Something that perhaps isn't much of a consideration with YouTube proper is the ability to transcode/down-convert on the fly. I reason that this is critically important to YTTV.
Transcoding into multiple bitrates is definitely important, but you only do it once and then replicate the streams out to your severs at the edge that fulfill client requests.
All of the streaming services use MPEG DASH or HTTP Live Streaming (HLS), including Youtube. They get a master feed either via satellite or network ingestion, they then process that feed and break it down into 2-10 second segments of each of the following components:
1) Encryption Keys
2) Audio Tracks
3) Video tracks
4) Subtitles
When you select a channel to start streaming, the player app (javascript in browser, or streaming box app) makes the request to the API front-end and gets a manifest file back. The manifest file contains links to APIs that generate
M3U8 playlists which have links to fetch all of the smaller segments. The manifest file looks like this:
Paste2.org - Viewing Paste 8G84cPzX
Even if you aren't a programmer, you can probably skim through that XML and start to see what's going on.
SegmentTimeline - This defines the start time in UTC (segmentIngestTime) and indexes the time segments that the client is able to grab. In this example most of these are 5 second segments d="5005" for duration 5005ms.
AdaptationSet - This defines the segments of media content.
The first stanza has Primary audio (Primary.5) with 2 DRM definitions (playready and widevine).
The second stanza is for Secondary audio.
The third stanza starts defining the video feeds available:
Code:
<Representation id="142" codecs="avc1.4d4015" width="426" height="240" startWithSAP="1" maxPlayoutRate="1" bandwidth="258000" frameRate="30">
<Representation id="143" codecs="avc1.4d401e" width="640" height="360" startWithSAP="1" maxPlayoutRate="1" bandwidth="646000" frameRate="30">
<Representation id="144" codecs="avc1.4d401f" width="854" height="480" startWithSAP="1" maxPlayoutRate="1" bandwidth="1171000" frameRate="30">
<Representation id="161" codecs="avc1.42c00b" width="256" height="144" startWithSAP="1" maxPlayoutRate="1" bandwidth="124000" frameRate="30">
<Representation id="145" codecs="avc1.4d401f" width="1280" height="720" startWithSAP="1" maxPlayoutRate="1" bandwidth="2326000" frameRate="30">
<Representation id="146" codecs="avc1.640028" width="1920" height="1080" startWithSAP="1" maxPlayoutRate="1" bandwidth="4347250" frameRate="30">
<Representation id="384" codecs="avc1.4d4020" width="1280" height="720" startWithSAP="1" maxPlayoutRate="1" bandwidth="3481000" frameRate="60">
<Representation id="385" codecs="avc1.64002a" width="1920" height="1080" startWithSAP="1" maxPlayoutRate="1" bandwidth="5791000" frameRate="60">
The fourth stanza has the closed caption definitions.
When your client starts streaming, it grabs from the top playlist that matches any bitrate, resolution, or codec limitations that have been placed on the client, and tries to fill the buffer with several ~5s content segments as quickly as possible (video, audio, and captions are muxed together locally and played back "gapless").

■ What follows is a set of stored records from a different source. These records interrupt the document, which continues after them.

Relaxed structures from a DFT study of the aqueous cleavage of the In-O bond of In(OH)2(H2O)-OZn(OH)(H2O)2 (a cluster model of an oxide of In, Ga, Zn or Sn, such as IGZO or ITO) by H3PO4; 3 further explicit waters

They can include metastable forms and fragments. Learned potentials proposed many of the starting structures.

The reactants' complex (18 H, 1 In, 14 O, 1 P and 1 Zn atoms, singlet), relaxed in B3LYP-D4 in a continuum of water:
35
pbc="F F F"
O -2.311 1.218 -0.95
Zn -0.362 1.677 -0.815
O -0.427 3.298 0.37
O 0.463 1.732 -2.636
O 0.57 0.228 0.111
In 1.069 -1.481 -1.049
O 3.266 -1.435 -0.408
O 1.547 -0.591 -2.865
O 0.68 -3.225 -0.025
O -2.605 -1.1 0.058
P -2.187 -1.425 1.516
O -1.117 -0.428 1.995
O -1.497 -2.886 1.471
O -3.364 -1.551 2.45
O -1.643 2.155 2.371
O -1.018 -1.75 -1.867
O 3.058 0.865 0.928
H -2.489 0.314 -0.489
H 0.443 3.655 0.615
H -0.03 -0.051 0.873
H 0.962 0.845 -2.797
H 1.102 2.448 -2.781
H 3.509 -2.193 0.15
H 2.509 -0.546 -2.979
H -0.667 -2.967 0.908
H 1.433 -3.462 0.538
H -2.903 1.867 -0.539
H 2.087 0.756 0.742
H -0.853 2.958 1.225
H -1.475 1.172 2.261
H -1.368 2.368 3.275
H -1.68 -1.533 -1.121
H -1.217 -1.132 -2.589
H 3.144 0.821 1.892
H 3.37 -0.621 0.164

The products' complex (18 H, 1 In, 14 O, 1 P and 1 Zn atoms, singlet), relaxed in B3LYP-D4 in a continuum of water:
35
pbc="F F F"
O -0.861 2.802 -2.031
Zn -1.308 1.999 -0.227
O -2.423 0.442 -0.393
O -2.104 3.568 0.815
O 0.399 1.563 0.681
In 0.802 -1.842 -0.61
O 1.19 -3.483 -1.788
O 1.724 0.01 -0.954
O 2.61 -2.407 0.654
O -2.404 -0.826 1.875
P -0.953 -1.407 2.245
O -0.017 -0.217 2.503
O -0.484 -2.202 0.988
O -1.136 -2.316 3.429
O 0.535 0.883 -3.134
O -0.95 -1.129 -1.843
O 2.576 -0.744 2.689
H -0.367 3.637 -1.992
H -3.304 0.621 -0.751
H 0.99 1.044 0.048
H -1.718 3.714 1.696
H -3.067 3.533 0.953
H 0.488 -3.577 -2.448
H 2.68 -0.04 -0.806
H 2.561 -3.321 0.978
H 2.654 -1.823 1.474
H -0.292 2.153 -2.548
H 0.218 0.897 1.426
H -2.439 -0.327 0.992
H 1.069 0.965 -3.938
H 1.151 0.597 -2.396
H -1.579 -0.548 -1.293
H -0.595 -0.526 -2.533
H 1.594 -0.544 2.69
H 2.759 -1.146 3.551

An intermediate (18 H, 1 In, 14 O, 1 P and 1 Zn atoms, singlet), relaxed in B3LYP-D4 in a continuum of water:
35
pbc="F F F"
O 1.873 1.543 -2.662
Zn 0.053 1.238 -1.813
O -0.097 -0.703 -2.401
O -1.588 2.195 -2.08
O 0.436 1.422 0.138
In 0.557 -0.226 1.446
O -0.1 -2.116 0.57
O 0.941 -0.039 3.462
O -1.626 0.065 1.929
O 1.83 -2.108 -1.224
P 2.95 -1.249 -0.634
O 4.241 -2.19 -0.372
O 3.465 -0.168 -1.556
O 2.529 -0.718 0.759
O -1.15 1.461 4.215
O -2.97 0.905 -0.263
O -2.238 -1.598 -0.97
H 2.233 2.431 -2.514
H 0.656 -1.253 -2.036
H -0.916 -1.102 -2.019
H -2.511 1.456 -0.982
H -1.945 2.064 -2.97
H 0.597 -2.299 -0.132
H 1.885 0.12 3.617
H -1.675 0.681 2.704
H -2.138 0.467 1.177
H -0.956 -2.002 0.074
H 4.061 -2.935 0.226
H 2.531 0.891 -2.236
H -0.272 1.014 4.072
H -0.978 2.407 4.101
H -3.882 1.224 -0.198
H -0.183 2.072 0.507
H -2.946 -2.211 -1.215
H -2.666 -0.738 -0.721

An intermediate (18 H, 1 In, 14 O, 1 P and 1 Zn atoms, singlet), relaxed in B3LYP-D4 in a continuum of water:
35
pbc="F F F"
O 2.031 0.463 1.104
Zn 0.291 1.123 1.802
O 0.005 3.051 1.393
O 0.173 0.453 3.675
O -1.078 0.301 0.605
In -0.841 0.819 -1.489
O 0.974 0.966 -2.469
O -0.979 2.864 -0.916
O -2.557 0.339 -2.543
O -0.267 -1.609 -1.606
P 0.433 -2.482 -0.432
O 1.749 -1.809 -0.15
O -0.573 -2.253 0.806
O 0.426 -3.931 -0.776
O 0.389 -2.144 3.431
O -2.564 -2.287 -2.59
O 2.729 2.1 -0.856
H 2.382 1.086 0.401
H 0.805 3.599 1.408
H -0.374 3.072 0.411
H -0.649 0.664 4.147
H 0.253 -0.556 3.663
H 1.281 0.074 -2.689
H -1.98 0.527 0.887
H -2.718 -1.296 -2.645
H -3.314 0.821 -2.176
H 3.617 1.979 -1.222
H 2.101 1.686 -1.525
H -0.57 3.44 -1.579
H 0.113 -2.293 2.498
H 1.316 -2.426 3.471
H -2.548 -2.604 -3.506
H -1.108 -2.024 -1.996
H -0.867 -1.288 0.827
H 1.919 -0.426 0.638

The products' complex (18 H, 1 In, 14 O, 1 P and 1 Zn atoms, singlet), relaxed in B3LYP-D4 in a continuum of water:
35
pbc="F F F"
O -0.853 2.821 -2.009
Zn -1.329 1.988 -0.227
O -2.433 0.424 -0.397
O -2.246 3.51 0.782
O 0.378 1.552 0.686
In 0.798 -1.847 -0.616
O 1.191 -3.486 -1.796
O 1.717 0.008 -0.949
O 2.604 -2.412 0.652
O -2.418 -0.851 1.866
P -0.966 -1.429 2.237
O -0.035 -0.237 2.502
O -0.492 -2.216 0.977
O -1.148 -2.344 3.416
O 0.534 0.901 -3.123
O -0.95 -1.13 -1.853
O 2.56 -0.752 2.69
H -0.346 3.646 -1.95
H -3.316 0.6 -0.754
H 0.973 1.038 0.053
H -1.665 4.234 1.072
H -2.741 3.238 1.574
H 0.494 -3.576 -2.462
H 2.672 -0.039 -0.796
H 2.555 -3.326 0.974
H 2.643 -1.829 1.473
H -0.285 2.172 -2.53
H 0.197 0.883 1.428
H -2.452 -0.349 0.985
H 1.07 0.989 -3.925
H 1.147 0.607 -2.386
H -1.585 -0.557 -1.301
H -0.594 -0.52 -2.535
H 1.578 -0.556 2.691
H 2.744 -1.156 3.552

An intermediate (18 H, 1 In, 14 O, 1 P and 1 Zn atoms, singlet), relaxed in B3LYP-D4 in a continuum of water:
35
pbc="F F F"
O 1.006 1.756 -2.721
Zn -0.394 1.801 -1.404
O -1.948 0.639 -1.483
O -0.855 3.458 -0.356
O 0.673 0.625 0.003
In 0.922 -1.629 -0.685
O 2.11 -0.483 -2.18
O 1.466 -3.513 -1.344
O 2.596 -1.469 0.803
O -2.69 -0.624 0.674
P -1.502 -1.111 1.633
O -0.708 0.164 2.037
O -0.56 -2.015 0.794
O -2.124 -1.836 2.785
O 1.735 -0.421 3.067
O -0.736 -1.495 -2.2
O -1.788 2.621 1.938
H 1.674 0.417 -2.474
H -2.682 0.972 -2.019
H 0.143 0.54 0.898
H -0.116 4.067 -0.192
H -1.221 3.193 0.55
H 2.264 -0.997 -2.989
H 2.006 -3.951 -0.67
H 3.018 -2.327 0.971
H 2.297 -1.116 1.7
H 0.662 1.801 -3.625
H 1.544 1.001 0.214
H -2.404 -0.102 -0.149
H 1.664 -1.059 3.794
H 0.8 -0.206 2.814
H -1.323 -2.263 -2.118
H -1.314 -0.673 -1.997
H -2.755 2.551 1.912
H -1.458 1.685 2.019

It monitors the download rate of the ~5 second clips and if it determines it isn't achieving high enough throughput to keep the buffer full it will down-select a m3u8 playlist that has a target bitrate (bandwidth= statement) that matches its calculated available bandwidth.
Have you determined what the typical delay (if measurable) is with "live" programming?
It's 30-40 seconds behind a side-by-side DirecTV live feed (I think this is variable by how good of an initial "burst" download you get). I don't think it's possible for that to ever improve with this architecture. On the supply side you have encoding delay to produce segment files and apply local DRM, and those files have to be distributed out to your CDN servers at the edge so that clients can request them. On the client side your client still needs to fetch at least 10-15 seconds of video to have enough data to calculate effective bandwidth and have enough content in the buffer to maintain continuous playback.
I've said it before - when you break down the mechanics of how this all works, it's sort of amazing that live video over the Internet is even a thing.
Edit: Side note, on the manifest file you'll notice that all of the video content is being served from the googlevideo.com domain.